About a half-dozen students were forced to evacuate their dorm rooms at the 301 Residence Hall earlier this month after a pipe burst, sending water gushing into their bedrooms. With a chunk of a wall missing, water gushed through a student’s room, leaving a pool of water that started to rapidly cover the floor.
Officials at the freshman residence hall evacuated seven students after the HVAC pipe burst on the third floor of the building on Oct. 11 and relocated the students to the Loeb Hall dorms, where they stayed for four days while repairs were made.
The leak caused damage to one student suite as well as the common area below, New School spokesperson Merrie Snead said.
Rylan Florence, a first-year political science major, was one of the students relocated to Loeb.
Florence and his roommates live on the third floor, where the pipe burst. Water flooded their dorm room, seeping into the common area below, including the first-floor lobby.
“I was working in the mailroom, and I [went] outside and I [saw] it raining down from [the] ceiling,” Rylan said.
The affected students were sent to Loeb Hall shortly after.
At first, Florence and the maintenance staff believed that the room’s air conditioning unit was leaking and the staff began repairing the damage. However, soon enough, the leak worsened and Florence and his roommates were escorted out into the hallway. They were told to pack up their things to move dorms that day.
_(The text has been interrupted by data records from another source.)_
atomic O adsorbed on Mo(110) precovered with 1.7 PhEt per nm², 1.75 nm² cell, PhEt: ethylbenzene / rev-vdW-DF2 (remark: this method missed its lab check on clean surfaces; the search may have missed a lower arrangement of the layer) / formation energy (against H2O(g) and H2(g)): -1.88 eV
reaction Fe(NO)(g) + e⁻ → Fe⁻(g) + NO(g) / ωB97M-V//ωB97X-D3(BJ) (remark: not checked against measurements; a ground state's spin is unsure; spin-contaminated) / thermochemical threshold energy at 0 K: 0.68 eV
non-crystalline In–Ga–Zn oxide with [In]:[Ga]:[Zn] = 3:2:1, O atom (bonded to 3 In and 1 Ga; 2.51 Å from the defect) at interstitial H (charge +1; as a hydroxyl; nearest metals Ga at 2.4 Å, In at 2.6 Å, In at 2.9 Å, In at 2.9 Å and In at 3.1 Å) / LAK on r2SCAN geometries (remark: such values missed their lab check; a learned potential made the glass; includes a lasting rearrangement of the glass) / quadrupole coupling C_Q of ¹⁷O: 2.14 MHz
gas-phase ion-pair formation e⁻ + MeN=CH2 → H2CN⁺ (rearranged) + CH3⁻ + e⁻, parent molecule: N-methylmethanimine / r2SCAN-D4//ωB97X-D3(BJ) (remark: not checked against measurements) / thermochemical threshold energy at 0 K: 10.55 eV
amorphous Si3N4 with surface densities of 4.3 NH2 and 4.3 NH per nm², reaction N-H* + RuCp2 → N-Ru(C5H5)* + CpH (RuCp2 = bis(cyclopentadienyl)ruthenium) at a full inhibitor layer of acetylacetone (enol) (bound by Hacac + NH2* → C5H7O2* + NH3; 3.4 per nm²), 1.16 nm² cell, gas at 10 Pa / transition-state theory on HSE06-D3(BJ)//r2SCAN+rVV10 (remark: not checked against measurements; from a constrained structure, not a true saddle; its edge-sharing tetrahedra may be unusually reactive; one patch of a glass that a learned potential made; the slab has a lower form; with estimated vibrations) / Arrhenius activation energy of the reaction from the adsorbed state (250 °C): 6.41 eV / log10 of the rate constant of the reaction from the adsorbed state in s⁻¹ (250 °C): -50.0 / log10 of the reaction probability per collision (250 °C): -61.4
an isolated pair of neutral Ne and Mg atoms, lowest electronic state found / scalar-relativistic r2SCAN / highest occupied orbital energy (2.4 Å apart): -4.52 eV / highest occupied orbital energy (2.6 Å apart): -4.60 eV / highest occupied orbital energy (2.8 Å apart): -4.67 eV / highest occupied orbital energy (3 Å apart): -4.72 eV / highest occupied orbital energy (3.25 Å apart): -4.76 eV
electron-impact fragmentation of BH3 gas into the cation BH2⁺ and the atomic anion H⁻ / r2SCAN-D4//ωB97X-D3(BJ) (remark: not checked against measurements) / thermochemical threshold energy at 0 K: 12.15 eV
As2Se3 (C2/m), Cr interstitial / r2SCAN+rVV10 with HSE06 band edges (remark: a lower state may be missing; a further charge may be stable; this method missed its lab check) / highest stable charge: 3 e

Florence said he and his roommates were left wondering when they could return home while they waited out the repairs.
“I feel like there was definitely some communication errors,” Florence told The New School Free Press. “We were supposed to go back on a Friday and by Thursday, we had gotten no communication back from the school. So, we didn’t really know the state of our room.”
Finally, on Friday, Oct. 14, Florence was notified that he could move back to his dorm room.
Once moving back in, Florence stated that the situation went back to normal fairly quickly. Parts of the building suffered water damage, including Florence’s room and a few of his belongings — a couple of chargers and a printer were damaged, but he was able to salvage everything except one charger.
He said he was also left with a large clean-up job thanks to the amount of water that emptied into his room.
“I had to wash everything,” Florence said. “The one issue was that the water from the pipe ended up everywhere. The people who [were] working in the room just kind of [threw] everything [on] the bed.”
The university is now working on completing repairs in the common spaces of the residence hall.